In the book description, how old was Siobhan when her mother died?

**SELECTED EXCERPT:**
============

Award winners Roddy Doyle and Freya Blackwood team up to create a heartwarming story of loss, love, and what it means to be a family.
When Siobhan was just three years old, her mother died, leaving Siobhan and her father alone in their house in Dublin. They never talk about her, and now, at ten years old, Siobhan no longer remembers her mother's face.
One day, Siobhan meets a mysterious woman in the park who tells her that to remember her mother, she just needs to look in a mirror. As Siobhan grows older, she sees more and more of her mother's face in her own reflection. With time, she and her father and her own daughter are able to remember Siobhan's mother with joy and laughter instead of tears.


About the Author

Born in Dublin, Ireland in 1958, Roddy Doyle has become one of the most renown and celebrated Irish authors of the late twentieth century. Doyl received his Bachelor of Arts from St. Finian's Christian Brothers School in Sutton and went on to University College, Dublin. Upon the completion of his education, Roddy Doyle worked as a Geography and English teacher in Kilbarrack, North Dublin.

Roddy Doyle's adult novel, Paddy Clark Ha Ha Ha, a story about a ten-year old boy living Ireland, won Doyle the Booker Prize, the United Kingdom's greatest literary honor.

Roddy Doyle lives in Ireland with his wife, Belinda and their two children. Scotland native Freya Blackwood grew up and currently lives in Orange, NSW, about three and a half hours west of Sydney (Australia). Creativity is in her blood. Her mother, Kay, is a painter and jeweler, and her father, John, is an architect. As her grandfather was also a painter, there was ample influence and encouragement in artistic pursuits as she grew up.

============

**RECORDS:**
Simulation summary

crystal, case, functional, remark, result
vapor-phase conversion of TaF5 to Ta((CH3)3CNH)F4 by protonolysis with (CH3)3CNH2 (byproduct HF), -, PBE0-D3(BJ)//ωB97X-D3(BJ), the same calculation in ωB97M-V missed its lab check on transition metals' reaction enthalpies, ΔrH(298 K) 47.1 kJ/mol
the gas-phase reaction Mo(O)HBr2 → MoOBr + HBr, -, r²SCAN-D4//PBE0-D3(BJ), not checked against measurements, ΔH_rxn at 298 K 269.7 kJ/mol
gas-phase reaction PH2(nPr) → PH + C3H8, -, ωB97M(2)//PBE0-D3(BJ), not checked against measurements, ΔH_rxn at 298 K 195.1 kJ/mol
gas-phase reaction Al(CH3CH(CH2)CH3)2(Me-amd) → Al(CH3CH(CH2)CH3)(Me-amd)(CH3) + CH3CHCH2, "Me-amd: N,N'-dimethylacetamidinate", optB88-vdW//PBE0-D3(BJ), the same calculation in ωB97M-V missed its lab check, ΔrH(298 K) 74.2 kJ/mol
gas-phase reaction Co(EtCp)2 → Co + [CH3][CH2][C]1[CH][CH][CH]([CH]2[CH][CH][CH][C]2[CH2][CH3])[CH]1, -, ωB97M(2)//PBE0-D3(BJ), not checked against measurements; far from the other functionals; a ground state's spin is unsure, ΔrH(298 K) 549.3 kJ/mol
gas-phase reaction SiMe3(NEt2) → SiHMe3 + EtN=CHMe, -, CCSD(T)//PBE0-D3(BJ), not checked against measurements, ΔH_rxn at 298 K 126.2 kJ/mol
vapor-phase conversion of WCl5 to W((CH3)3CNH)Cl4 by protonolysis with (CH3)3CNH2 (byproduct HCl), -, PBE0-D3(BJ)//ωB97X-D3(BJ), the same calculation in ωB97M-V missed its lab check on transition metals' reaction enthalpies; strong spin-orbit coupling is left out, ΔrH(298 K) -30.9 kJ/mol
gas-phase reaction SiI2(CH3)2 → SiI2CH3 + CH3, -, ωB97M-V//PBE0-D3(BJ), not checked against measurements, ΔrH(298 K) 377.0 kJ/mol
the gas-phase reaction Ge(NEt2)4 + H2O → Ge(NEt2)3(OH) + HNEt2, -, ωB97M(2)//PBE0-D3(BJ), not checked against measurements, ΔH_rxn at 298 K -27.1 kJ/mol
gas-phase reaction SnH3(OtBu) → SnH2 + tBuOH, -, ωB97M-V//PBE0-D3(BJ), not checked against measurements, ΔH_rxn at 298 K 90.7 kJ/mol; ΔGr at 298 K and 1 bar 45 kJ/mol; ΔGr at 500 K and 1 bar 13 kJ/mol; ΔGr at 700 K and 1 bar -18 kJ/mol
gas-phase reaction HfCl4 + SiH(NH2)3 → HfHCl3 + SiCl(NH2)3, second reactant: a molecular model of a hydride on nitride; surface modeled: silicon nitride, PW6B95-D3(BJ)//ωB97X-D3(BJ), "not checked against measurements; the pair has a much lower bound form, so the molecule may stay on the site instead", ΔrH(298 K) 84.4 kJ/mol
gas-phase reaction VF4 + H2O → VF3(OH) + HF, -, PBE0-D3(BJ), not checked against measurements, ΔH_rxn at 298 K 20.1 kJ/mol; ΔS of reaction at T = 298 K and p = 1 bar 3 J/(mol K)
gas-phase reaction CH3CH2C(O)CHCHCCH → CH2C(O)CHCHCCH + CH3, -, r²SCAN+rVV10//PBE0-D3(BJ), not checked against measurements, ΔrH(298 K) 316.5 kJ/mol
gas-phase reaction MoCl4(PMe3)2 + H2 → MoHCl3(PMe3)2 + HCl, -, ωB97M-V//PBE0-D3(BJ), not checked against measurements, ΔH_rxn at 298 K 82.8 kJ/mol; ΔGr at 298 K and 1 bar 77 kJ/mol; ΔGr at 500 K and 1 bar 73 kJ/mol; ΔGr at 700 K and 1 bar 70 kJ/mol
reaction ScBr3(g) + SiH2Cl2(g) → Sc(SiHCl2)Br2(g) + HBr(g), -, PW6B95-D3(BJ)//ωB97X-D3(BJ), not checked against measurements, ΔrH(298 K) 147.2 kJ/mol
gas-phase reaction SiCl3(NHEt) → SiHCl3 + HN=CHMe, -, ωB97M(2)//PBE0-D3(BJ), not checked against measurements, ΔH_rxn at 298 K 165.3 kJ/mol
gas-phase reaction Al(EtCp)Cl2 → Al(EtCp)Cl + Cl, -, CCSD(T)//PBE0-D3(BJ), not checked against measurements, ΔrH(298 K) 469.9 kJ/mol
gas-phase abstraction MoHCp(CO)3 + OH → MoCp(CO)3 + H2O, -, PW6B95-D3(BJ)//ωB97X-D3(BJ), the same calculation in ωB97M-V missed its lab check on transition metals' reaction enthalpies, ΔrH(298 K) -205.1 kJ/mol
gas-phase reaction CH3CH(CH3)NCCHNC(CH3)CH3 → CH3C(CH3)NCHCNH + CH3CHCH2, -, rev-vdW-DF2//PBE0-D3(BJ), not checked against measurements, ΔrH(298 K) 85.7 kJ/mol
gas-phase reaction CH3CH(CH3)NC(CH3)NC(CH3)CH3 → CH3CH(CH3)NCCH2 + CH3C(CH3)NH, -, PBE0-D3(BJ), not checked against measurements, "ΔrH(298 K) 137.2 kJ/mol; molar reaction entropy at 298 K, 1 bar 177 J/(mol K)"
gas-phase reaction TiF4 + H2 → TiHF3 + HF, -, ωB97M(2)//PBE0-D3(BJ), not checked against measurements, ΔH_rxn at 298 K 190.6 kJ/mol
gas-phase reaction H2O + SiF(OSiH3)3 → HF + Si(OH)(OSiH3)3, second reactant: a molecular model of a fluoride; surface modeled: silica, CCSD(T)//ωB97X-D3(BJ), not checked against measurements, ΔrH(298 K) 38.6 kJ/mol
gas-phase reaction MoCl4 + CH3OH → Mo(CH3O)Cl3 + HCl, -, PBE0-D3(BJ)//ωB97X-D3(BJ), the same calculation in ωB97M-V missed its lab check on transition metals' reaction enthalpies, ΔrH(298 K) 17.0 kJ/mol
gas-phase reaction MoO2I → MoO2 + I, -, r²SCAN-D4//PBE0-D3(BJ), not checked against measurements, ΔrH(298 K) 314.8 kJ/mol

============

**ANSWER TO THIS TASK:**
She was three years old.